On Tue, Jan 23, 2007 at 04:48:43PM -0600, Mike Myers wrote:
> On 1/23/07, Andrew Sackville-West <andrew@farwestbilliards.com> wrote:
> 
>     Mike, please don't cc: me as I subscribe to the list. thanks.
> 
> 
> I apologize, I'm using gmail and it did that automatically for some reason.
> 
> 
>     On Tue, Jan 23, 2007 at 03:27:40PM -0600, Mike Myers wrote:
>     > On 1/23/07, Andrew Sackville-West <andrew@farwestbilliards.com> wrote:
>     > >
>     > >On Tue, Jan 23, 2007 at 02:41:40PM -0600, Mike Myers wrote:
>     > >> Hi all,
>     > >>
>     > >> I'm still trying to adjust from Gentoo's way of doing things (do it
>     > >> manually) to debian's (apt-something) way.  So far everything has been
>     > >> great, but i'm having trouble finding docs on a couple of issues I'm
>     > >> having.  Both of them seem related to modules.
>     > >>
>     > >> First one is with the nvidia driver.  It seems like everytime my
>     debian
>     > >box
>     > >> is rebooted, I have to re-apt-get nvidia-glx before I can use
>     > >xorg.  Also,
>     > >> GDM doesn't seem to like my 1440x900 (widescreen) resolution and I
>     can't
>     > >> seem to do anything about it other than just not use GDM (not that
>     > >ditching
>     > >> it is a big deal).
>     > >
>     > >I can't speak to the resolution issue, but the xorg issue should not
>     > >be happening. when you re-apt-get it, does it download it again and
>     > >appear to be actually reinstalling it? I wonder if your xorg.conf is
>     > >not getting updated correctly and you are correcting for it by
>     > >reinstalling each time. how about a copy of your xorg.conf for us to
>     > >look at as well as dpkg -l | grep nvidia
>     >
>     >
>     > I'm pretty sure it's not related to xorg, since it works fine after
>     running
>     > 'apt-get --reinstall install nvidia-glx', even with a widescreen.  It's
>     only
>     > after a reboot that I must run that, as long as I want to use the nvidia
>     > driver.  If I use the 'nv' driver, then of course there's no issue there,
>     > but that driver sucks.  Just to oblige you, here's the contents:
>     (hopefully
>     > it looks sane enough to read)
>     >
> 
>     so, what exactly happens when you *don't* apt-get install nvidia-glx?

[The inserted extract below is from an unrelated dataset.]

Simulation summary

r2SCAN+D3(BJ)-ATM predicts that the (11-20) surface of MgYPt4Al2 [R-3m] (4.3 Å film) (remark: doubtful) has a density of states within about 0.2 eV of the Fermi level of 0.362 states/eV per atom.
optPBE-vdW gives the (311) surface of Mn3Ge [Pm-3m] (4.3 Å film) (remark: doubtful) a density of states within about 0.2 eV of the Fermi level of 0.857 states/eV per atom, a spin polarisation near the Fermi level of 6.28 % and a largest spin moment on one atom of 3.000 μB.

>     what output do you get?
> 
> 
> It tries to start and then fails, saying it can't find the nvidia module, even
> though it's loaded.  So I get a blank screen.

Does it say it can't find the _kernel_ module?  Are you using udev?  If yes to
both, add nvidia to /etc/modules.  

If this works, the problem is that 'nvidia' is not auto-loaded by the kernel.
The device nodes are created by udev upon module insertion.  If the device
nodes are manually created (by installing the nvidia package, for example),
accessing the device node DOES trigger loading of the module.  With udev, /dev
is on a tmpfs, hence is discarded at shutdown.